Same problem here, large hands.
I have a G9X and while the length is frustrating, the width is kinda okay. Mind you, things change depending on which "grip" you use. And yes, they made two separate sort of outer casings for the mouse you can swap depending on your need. Then there was a third (the "ID grip") but it needs to be purchased separately. It's supposedly the best for large hands. Well, I have it and it's certainly not bad for websurfing, Windows, Crusader Kings II, this type of things. Not decided about Starcraft 2 with it, might be too bulky. One good thing about it is that it comes with an additional large slider ("foot", hopefully teflon).

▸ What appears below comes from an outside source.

0.1668, 0.0535], ["Si", 0.3329, 0.4997, 0.0536], ["Si", 0.5001, 0.834, 0.0538], ["Si", 0.5003, 0.3326, 0.0538], ["Si", 0.6667, 0.6671, 0.0541], ["Si", 0.832, 0.9988, 0.0542], ["Si", 0.666, 0.1659, 0.0543], ["Si", 0.8341, 0.5001, 0.0546], ["Si", 0.9994, 0.8332, 0.0547], ["Si", 0.9996, 0.3334, 0.0535], ["C", 0.1667, 0.5, 0.0677], ["C", 0.3333, 0.8333, 0.0677], ["C", 0.1667, 1.0, 0.0677], ["C", 0.3333, 0.3333, 0.0677], ["C", 0.5, 0.6667, 0.0677], ["C", 0.5, 0.1667, 0.0677], ["C", 0.6667, 0.5, 0.0677], ["C", 0.8333, 0.8333, 0.0677], ["C", 0.6667, 1.0, 0.0677], ["C", 0.8333, 0.3333, 0.0677], ["C", 0.0, 0.6667, 0.0677], ["C", 0.0, 0.1667, 0.0677], ["Si", 0.1667, 0.5, 0.1084], ["Si", 0.3333, 0.8333, 0.1084], ["Si", 0.1667, 1.0, 0.1084], ["Si", 0.3333, 0.3333, 0.1084], ["Si", 0.5, 0.6667, 0.1084], ["Si", 0.5, 0.1667, 0.1084], ["Si", 0.6667, 0.5, 0.1084], ["Si", 0.8333, 0.8333, 0.1084], ["Si", 0.6667, 1.0, 0.1084], ["Si", 0.8333, 0.3333, 0.1084], ["Si", 0.0, 0.6667, 0.1084], ["Si", 0.0, 0.1667, 0.1084], ["C", 0.1667, 0.6667, 0.122], ["C", 0.3333, 0.0, 0.122], ["C", 0.1667, 0.1667, 0.122], ["C", 0.3333, 0.5, 0.122], ["C", 0.5, 0.8333, 0.122], ["C", 0.5, 0.3333, 0.122], ["C", 0.6667, 0.6667, 0.122], ["C", 0.8333, 0.0, 0.122], ["C", 0.6667, 0.1667, 0.122], ["C", 0.8333, 0.5, 0.122], ["C", 0.0, 0.8333, 0.122], ["C", 0.0, 0.3333, 0.122], ["Si", 0.1667, 0.6667, 0.1627], ["Si", 0.3333, 0.0, 0.1627], ["Si", 0.1667, 0.1667, 0.1627], ["Si", 0.3333, 0.5, 0.1627], ["Si", 0.5, 0.8333, 0.1627], ["Si", 0.5, 0.3333, 0.1627], ["Si", 0.6667, 0.6667, 0.1627], ["Si", 0.8333, 0.0, 0.1627], ["Si", 0.6667, 0.1667, 0.1627], ["Si", 0.8333, 0.5, 0.1627], ["Si", 0.0, 0.8333, 0.1627], ["Si", 0.0, 0.3333, 0.1627], ["C", 1.0, 0.5, 0.1761], ["C", 0.1667, 0.8333, 0.1761], ["C", 0.0, 0.0, 0.1761], ["C", 0.1667, 0.3333, 0.1761], ["C", 0.3333, 0.6667, 0.1761], ["C", 0.3333, 0.1667, 0.1761], ["C", 0.5, 0.5, 0.1761], ["C", 0.6667, 0.8333, 0.1761], ["C", 0.5, 1.0, 0.1761], ["C", 0.6667, 0.3333, 0.1761], ["C", 0.8333, 0.6667, 0.1761], ["C", 0.8333, 0.1667, 0.1761], ["Si", 1.0, 0.5, 0.2169], ["Si", 0.1667, 0.8333, 0.2169], ["Si", 0.0, 0.0, 0.2169], ["Si", 0.1667, 0.3333, 0.2169], ["Si", 0.3333, 0.6667, 0.2169], ["Si", 0.3333, 0.1667, 0.2169], ["Si", 0.5, 0.5, 0.2169], ["Si", 0.6667, 0.8333, 0.2169], ["Si", 0.5, 1.0, 0.2169], ["Si", 0.6667, 0.3333, 0.2169], ["Si", 0.8333, 0.6667, 0.2169], ["Si", 0.8333, 0.1667, 0.2169], ["C", 0.1667, 0.6667, 0.2305], ["C", 0.3333, 0.0, 0.2305], ["C", 0.1667, 0.1667, 0.2305], ["C", 0.3333, 0.5, 0.2305], ["C", 0.5, 0.8333, 0.2305], ["C", 0.5, 0.3333, 0.2305], ["C", 0.6667, 0.6667, 0.2305], ["C", 0.8333, 0.0, 0.2305], ["C", 0.6667, 0.1667, 0.2305], ["C", 0.8333, 0.5, 0.2305], ["C", 0.0, 0.8333, 0.2305], ["C", 0.0, 0.3333, 0.2305], ["H", 0.1667, 0.6667, 0.2535], ["H", 0.3333, 0.0, 0.2535], ["H", 0.1667, 0.1667, 0.2535], ["H", 0.3333, 0.5, 0.2535], ["H", 0.5, 0.8333, 0.2535], ["H", 0.5, 0.3333, 0.2535], ["H", 0.6667, 0.6667, 0.2535], ["H", 0.8333, 0.0, 0.2535], ["H", 0.6667, 0.1667, 0.2535], ["H", 0.8333, 0.5, 0.2535], ["H", 0.0, 0.8333, 0.2535], ["H", 0.0, 0.3333, 0.2535], ["La", 0.584, 0.7786, 0.7209], ["O", 0.8058, 0.645, 0.6251], ["O", 0.8975, 0.9627, 0.8426], ["La", 0.1187, 0.5505, 0.8488], ["O", 0.3373, 0.7687, 0.8523], ["O", 0.5062, 0.6932, 0.798], ["La", 0.7562, 0.8519, 0.8014], ["La", 0.5716, 0.4228, 0.6572], ["O", 0.2156, 0.4108, 0.8299], ["La", 0.1439, 0.1581, 0.656], ["O", 0.6062, 0.4203, 0.8453], ["O", 0.9875, 0.9147, 0.7828], ["O", 0.513, 0.497, 0.9648], ["O", 0.4044, 0.7599, 0.9085], ["O", 0.6757, 0.2424, 0.7595], ["O", 0.3434, 0.3627, 0.6779], ["O", 0.8121, 0.5174, 0.681], ["O", 0.7369, 0.5402, 0.783], ["O", 0.4195, 0.8368, 0.7474], ["O", 0.519, 0.6969, 0.6704], ["La", 0.1279, 0.1359, 0.9322], ["O", 0.0123, 0.5078, 0.6265], ["O", 0.6758, 0.3269, 0.6265], ["O", 0.3219, 0.6743, 0.965], ["O", 0.851, 0.3576, 0.8367], ["La", 0.3539, 0.3345, 0.7257], ["La", 0.2568, 0.5279, 0.6635], ["La", 0.7978, 0.4988, 0.8767], ["O", 0.2733, 0.1521, 0.8439], ["La", 0.5413, 0.3234, 0.9344], ["O", 0.2776, 0.094, 0.744], ["La", 0.9119, 0.3373, 0.9346], ["O", 0.4919, 0.0085, 0.9639], ["O", 0.9755, 0.9748, 0.6267], ["Be", 0.5815, 0.5063, 0.7731], ["O", 0.9651, 0.4106, 0.7327], ["Be", 0.0745, 0.3801, 0.716], ["O", 0.9863, 0.6884, 0.8425], ["Be", 0.4457, 0.8267, 0.8777], ["O", 0.5985, 0.9606, 0.8759], ["O", 0.7088, 0.2837, 0.9047], ["La", 0.3845, 0.3808, 0.8583], ["O", 0.363, 0.6811, 0.6243], ["La", 0.1767, 0.7357, 0.9321], ["O", 0.5226, 0.9959, 0.6252], ["La", 0.4219, 0.8607, 0.806], ["La", 0.8647, 0.1849, 0.7652], ["O", 0.8387, 0.656, 0.9663], ["O", 0.8126, 0.1412, 0.9652], ["O", 0.7047, 0.042, 0.8064], ["O", 0.3243, 0.3349, 0.9066], ["La", 0.9663, 0.756, 0.6605], ["La", 0.3856, 0.552, 0.9345], ["La", 0.1821, 0.6822, 0.7294], ["La", 0.0065, 0.9477, 0.7295], ["O", 0.5723, 0.9936, 0.6923], ["O", 0.9132, 0.1325, 0.9062], ["Be", 0.514, 0.6822, 0.6354], ["La", 0.4847, 0.079, 0.7304], ["O", 0.0212, 0.5305, 0.9647], ["O", 0.3302, 0.1756, 0.9631], ["O", 0.0532, 0.8837, 0.9068], ["O", 0.9844, 0.7184, 0.7379], ["O", 0.6527, 0.8116, 0.6218], ["O", 0.5458, 0.3003, 0.7071], ["La", 0.0121, 0.7147, 0.7922], ["O", 0.6536, 0.8212, 0.9626], ["O", 0.8392, 0.165, 0.626], ["O", 0.1634, 0.3404, 0.9615], ["O", 0.7813, 0.9524, 0.7497], ["O", 0.3431, 0.1673, 0.6286], ["O", 0.7009, 0.3365, 0.966], ["La", 0.728, 0.9635, 0.6583], ["O", 0.2418, 0.498, 0.7217], ["La", 0.218, 0.124, 0.7928], ["O", 0.8374, 0.8722, 0.6913], ["La", 0.2884, 0.4918, 0.7838], ["O", 0.0329, 0.2929, 0.6872], ["La", 0.8171, 0.1223, 0.86], ["O", 0.1108, 0.2426, 0.7611], ["O", 0.9758, 0.9795, 0.9654], ["O", 0.1696, 0.346, 0.6257], ["La", 0.3508, 0.9431, 0.6578], ["La", 0.8675, 0.3492, 0.6579], ["O", 0.0341, 0.5308, 0.8971], ["La", 0.6521, 0.3168, 0.8087], ["O", 0.4433, 0.3684, 0.7848], ["La", 0.0826, 0.9274, 0.8589], ["O", 0.1607, 0.833, 0.6258], ["O", 0.1628, 0.8548, 0.9669], ["O", 0.2472, 0.9269, 0.802], ["O", 0.4931, 0.528, 0.624], ["O", 0.5666, 0.5602, 0.7425], ["La", 0.6251, 0.9849, 0.931], ["O", 0.6577, 0.5577, 0.9067], ["La", 0.7702, 0.4735, 0.7305], ["La", 0.8173, 0.7768, 0.9333], ["O", 0.1971, 0.7086, 0.6818], ["O", 0.1806, 0.629, 0.7941], ["O", 0.1634, 0.982, 0.6847]]}, "definitions": "The barrier for holes is the channel's valence edge less the insulator's, and that for electrons is the insulator's conduction edge less the channel's. By our own rule, the glass's valence edge passes over one filled level for every 20 anions, which in oxides usually puts it 0.2 to 0.7 eV under the highest, and with nitrogen can put it further. Its conduction edge passes over up to as many empty levels that are spread over fewer than ten atoms.", "run_times": ["r²SCAN and HSE06 on the channel's crystal (8 atoms): 8 s on 16 vCPUs (Intel Xeon).", "melt, quench and vibrations of the glass with PET-MAD, 6 runs (93 atoms): 639 to 1,946 s each on 4 vCPUs (AMD EPYC, Intel Xeon).", "r²SCAN relaxation of the glass in the DFT code, 6 runs (93 atoms): 213 to 962 s each on 16 vCPUs (AMD EPYC).", "levels of the glass in the DFT code, once with HSE06 and twice with dielectric-dependent PBE0, 6 runs (93 atoms): 287 to 859 s each on 16 vCPUs (AMD EPYC, Intel Xeon).", "melt and quench of the insulator on the channel with PET-MAD, 10 runs (268 atoms): 669 to 3,653 s each on 16 vCPUs (AMD EPYC, Intel Xeon).", "r²SCAN relaxation of the stack in the DFT code, 10 runs (364 atoms): 246 to 548 s each on 16 vCPUs (AMD EPYC, Intel Xeon)."]}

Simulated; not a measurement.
{"formula": "PbFePuO6", "space_group": "P-31c", "property": "magnetic ordering temperature, exchange couplings and magnons", "method": {"name": "r²SCAN+U (U = 2.5 eV on Fe and 1 eV on Pu) fit to collinear orders' energies, with a classical Monte Carlo", "program": "The DFT code and UppASD 6.0.2", "known_error": "On oxides and fluorides with a U it was mostly too low, and came within a quarter of the measured ordering temperature for 7 of 9 in our first test but only 1 of 11 in a second, where it gave 0.1 to 2 times the measured one, and it was far too high for a ferromagnetic iodide."}, "notes": ["The couplings are from the energies of collinear orders, with the relaxed crystal held. 12 runs were made, in cells of up to 36 atoms. The k-meshes have 20 to 48 points.", "The Curie–Weiss temperature is much rougher than an ordering temperature, and can have the wrong sign where couplings compete.", "With a U the couplings and magnons may still be too strong. Classical spins order too low, which can hide that in the temperature.", "The remaining notes are on the crystal's structure and ground state.", "In our tests on oxides, the gap in r²SCAN with a U missed measured ones by 0.5 eV on average, and was about as often too wide as too narrow.", "With spin–orbit coupling a gap in r²SCAN+U is usually too narrow, so it needn't be nearer the real one than the gap without.", "r²SCAN+U can choose the wrong magnetic order, or give one to a crystal that really has none."], "caution": "Some of these results are doubtful; see the notes after them.", "structure": {"cell": {"a": 5.35, "c": 10.678}, "sites": [["Pb", "2b", 0, 0, 0], ["Fe", "2c", "1/3", "2/3", 0.25], ["Pu", "2d", "2/3", "1/3", 0.25], ["O", "12i", 0.0038, 0.3706, 0.6476]], "relaxed_in": "r²SCAN+U (U = 2.5 eV on Fe and 1 eV on Pu)", "starting_structure": "a calculated one from the Alexandria database"}, "values": {"neel_temperature_K": null}, "ground_state": {"method": "r²SCAN+U", "program": "dft", "energy_above_hull_meV_per_atom": 177, "magnetic_order": "antiferromagnetic"}, "notes_on_the_results": {"notes": ["The fit is too poor for any of the figures below to be given as a value. Such a misfit comes from couplings of more than two spins, from orbitals that are filled differently in different orders, or from longer couplings than could be fitted.", "They are fitted to E = −Σ J e·e over pairs of unit vectors, so a positive J favours parallel spins. There are 7 couplings, out to 6.2 Å, which take in those of longer bonds. Of the couplings, 5 are too small to tell from none, and taken as none. The fit misses the energies by 1.00 meV per spin, where those energies span 9.0 meV per spin. The spins are Fe 4.5 and Pu 1.5 μB, as their shares of the net moment when all are parallel. Spin–orbit coupling is left out, and the functional describes the f moments of Pu badly, so what follows may be far from the truth.", "The chief couplings in meV, each with the first atom's number of such neighbours and how their spins lie: Fe–Pu +2.17 (3 at 3.09 Å, 33% opposed); Fe–Fe −1.01 (6 at 5.35 Å, 67% opposed).", "All of one atom's couplings add up to: Fe +4.20, Pu +2.17 meV. In such a sum each counts as positive where it favours this order. In the model, parallel spins lie 0.14 meV per spin below this order, with the structure held.", "Cooled in UppASD, the model ends in a spiral or canted state, 0.33 meV per spin below this order. That gain is 17.1% of the cooled state's energy. In that state the Fe–Pu pairs at 3.09 Å that are opposed in this order have a mean cosine of +0.71, and the Fe–Fe pairs at 5.35 Å that are opposed in this order have a mean cosine of +0.26. The gain is under twice what the fit misses its own energies by, so it doesn't show which state is really lower.", "In a classical Monte Carlo (UppASD) it is disordered even at a twenty-fifth of the 16 K of mean field, so no ordering temperature or magnons are given. The Curie–Weiss temperature is −6.2 K for these classical spins.", "With the same couplings, quantum spins that all had one S would have mean-field and Curie–Weiss temperatures (S + 1)/S times as large as these classical ones. But the model's moments differ in size, and if the real spins do too, no such factor holds.", "The remaining notes are on the crystal's structure and ground state.", "The ground state's moments on plutonium are the spins alone, without the orbital moments that spin–orbit coupling brings. The real moments on plutonium, and their order, may be quite different, or they may vanish.", "The ground state's band edges weren't searched for again with spin–orbit coupling, so its gap with that may be too wide."]}, "run_times": {"this_property": ["r²SCAN+U single point, 7 runs (36 atoms, 20 k-points, spin-polarised): 16 to 54 s each on 16 vCPUs, summing to 3.2 min.", "r²SCAN+U single point, 5 runs (18 atoms, 48 k-points, spin-polarised): 99 s to 2.4 min each on 4 vCPUs (Intel Xeon), summing to 10 min.", "UppASD, classical Heisenberg Monte Carlo temperature scan with the model's ground state (8 spins and 24 couplings per cell, supercells of some thousands of spins): 80 s on 16 vCPUs (AMD EPYC).", "Together these used 1.9 vCPU-hours."]}}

Counter-intuitively, a small mouse may also be good for big hands, depending on your grip. If it's not narrow or high, then you can simply toss it around the pad with your fingers alone, which I think helps ease the load on your fingers and generally your palms. While a person with smaller hands would need to wrap his palm around the thing, you could get away with using just your fingers for the purpose. I tried this and my carpals loved it but the mice generally were too narrow.
If you're feeling creative, you can do something like get an office mouse (there are millions, they're cheap, the staff will probably allow you to test them if you promise to buy one or two), then do things like sticking teflon or other custom sliders under them (or whole darn plate of teflon cut to size, why not). Amazing things can be done with large hands and long fingers.

Worth looking at might be Azurues and Saphira, both from TT e-sports. Azurues goes up to 2000 dpi (IIRC) and resembles an old-school mouse from the 90-ies. Saphira is similar but not as old-school and goes to 3500 dpi or so. Both optical, so you generally want a cloth pad unless you actually prefer hard pads for optical mice. I don't really.
Also, a lovely, lovely mouse I have here is the A4-tech X-478K. It has the same sensor as Logitech's 518. Okay, perhaps not so fancifully handled, customised, put to use, whatever, but the same sensor anyway. The form-factor is a bit of a rip-off from the DeathAdder but it is still noticeably different in its look, it's not a fake DA (always makes me think of "District Attorney", lol). It probably costs one third of the price of Razer or any other leading brand product and I'm pretty darn sure it offers more than 33% of the value! Mine came with spare sliders. It has adjustable weights, they didn't forget about them. The mouse must have been really successful because there's a new V-track version right now (thinner beam than laser for supposedly even better traction), similarly cheap and otherwise unchanged. Build quality is great (I mean it), it is rubberised just enough but not to excess, the place under the thumb has a grid to prevent your thumb from getting stiff on the mouse. If you rotate the mouse counter-clockwise a bit instead of using the most intuitive way of holding it, then it gets even better (especially with large hands, I guess). For the record, it is a big mouse, one of the biggest. If it worked for you, I'd stop looking further. For the record, I gave mine another layer of sliders on top of the existing ones to make it glide with less effort. Wasn't a bad idea.
EDIT: Sorry, Azurues goes up only to 1600 dpi but since other optical mouse tend to be interpolated at high res, pulling the speed up in Windows with this one would probably have the same effect. Dimensions aren't bad: 126.5mm (length) x 67.2mm (width) x 38.5mm (height).